How Programs Work in Practice
Polite’s third point was about how the compliance program works on a day-to-day level, and it mostly builds upon his first point about program design. Namely, if your program is designed well, you should be getting needed compliance activities done in a prompt manner.
We look at whether the company is continuously testing the effectiveness of its compliance program, and improving and updating the program to ensure that it is sustainable and adapting to changing risks. We want to know that a company can identify compliance gaps or violations of policy or law. Equally importantly, we want to see how the company addresses the root causes of these gaps or violations and finds ways to improve its controls and prevent recurrence of issues.
Note that line about continuous testing of program effectiveness. It’s yet another reminder of why a risk-based approach to compliance is so important: you want to test your most important controls, policies, and procedures most often, and lesser risks less often.
Polite also talked several times about the importance of an ability to identify violations of law and reporting those violations when they happen. That’s not anything new either — but again, consider what it means. To identify violations of law, compliance functions need strong internal reporting programs, testing, and audits. To find the root causes of those violations, you need strong forensic or audit capabilities. (Another area where close collaboration with internal audit can be hugely helpful.)

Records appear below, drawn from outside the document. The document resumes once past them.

Q: What does DFT-r2SCAN give for Y3AuN [Cmcm, No. 63]?
A: The d ln M/d ln V is 1.19 and the B is 92.9 GPa.

Task: estimate the DFT-r2SCAN result for LaIrF7 [P21/c, No. 14].
Answer: second-order elastic constant C11 78.8 GPa, second-order elastic constant C12 23.4 GPa, second-order elastic constant C13 38.5 GPa, second-order elastic constant C22 40.0 GPa, second-order elastic constant C23 32.6 GPa and second-order elastic constant C33 71.5 GPa

Q: What does r2SCAN+rVV10 give for ordered W0.5Mo0.5Se0.5S1.5 [P3m1, No. 156]?
A: The electron mass m* in the basal (ab) plane is 0.45 m₀.

Task: estimate the r2SCAN+rVV10 result for TlCdSbCl6 [P312].
Answer: electron mass m* in the basal (ab) plane 1.3 m₀ and electron m* (∥ c) 0.98 m₀

Q: What does DFT-r2SCAN give for HfTiPt6 [P4/mmm]?
A: The plasma frequency ωp is 1.87 eV, the r.m.s. Fermi speed is 3.64 ×10⁵ m/s, the interconnect figure of merit ρλ is 63.5 ×10⁻¹⁶ Ω m², the ωp,min is 1.86 eV, the largest intraband plasma frequency is 1.88 eV and the ρλ product along the best axis is 62.2 ×10⁻¹⁶ Ω m².

Task: estimate the r2SCAN+rVV10 result for La8SnSb5 [I-4].
Answer: ρλ along the worst axis 28.5 ×10⁻¹⁶ Ω m²

Task: estimate the DFT-r2SCAN result for Hf2NbCo [P4/mmm, No. 123].
Answer: number of 5d electrons per hafnium atom in filled states 3.1, DOS-weighted average of E − EF over occupied Hf 5d states -2.21 eV, number of 4d electrons per niobium atom in filled states 4.3, DOS-weighted average of E − EF over occupied Nb 4d states -1.76 eV, number of 3d electrons per cobalt atom in filled states 7.8 and DOS-weighted average of E − EF over occupied Co 3d states -2.47 eV

Q: What does r2SCAN+rVV10 give for C16H18Cl2N2OZn [P-1, No. 2]?
A: The number of 2p electrons per carbon atom in filled states is 2.8, the barycentre of the filled part of the C 2p band referenced to the valence band edge Ev is -5.00 eV, the number of 2p electrons per oxygen atom in filled states is 4.1, the barycentre of the filled part of the O 2p band referenced to the valence band edge Ev is -5.18 eV, the number of 3p electrons per chlorine atom in filled states is 5.7 and the barycentre of the filled part of the Cl 3p band referenced to the valence band edge Ev is -1.75 eV.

And a Word on Corporate Culture
Polite also talked about the importance of corporate culture, and what the Justice Department wants to see for evidence of an ethical corporate culture — “examples of compliance success stories,” he called it.
We want to see examples of compliance success stories: the discipline of poor behavior, the rewarding of positive behavior, the transactions that were rejected due to compliance risk, positive trends in whistleblower reporting, and the partnerships that have developed between compliance officers and the business.
Those are all good examples of an ethical culture. My question: how many compliance departments are documenting such examples? How often are you alerted to transactions rejected because of compliance risk, or rewards employees receive for ethical behavior?
If a truly ethical business has embedded ethical behavior across all operating units, then in many instances immediate supervisors would make those ethical decisions as a matter of course. Maybe they will neglect to document those decisions and inform the compliance team, unless you specifically ask them.
I also wonder exactly what Polite means by “positive trends” in whistleblower reporting. Research shows that higher levels of internal reporting correlates to better business outcomes — so does he mean that more reports is a positive trend? We also have some tricky data analytics to do here, such as correlating a spike in internal reports about some issue to new training courses on that issue, and so forth.
One final point: Polite mentioned the need to measure and test corporate culture “at all levels of seniority and throughout its operations — and how it uses the data from that testing to embed and continuously improve its ethical culture.”
We could write a whole book on how to audit corporate culture, which in my opinion is more about auditing those things that tell you something about corporate culture, such as entertainment spending, or payment of invoices before receiving a purchase order, or even employee turnover. Regardless, the Justice Department wants to see evidence. You’ll need to think of what evidence you could gather and present.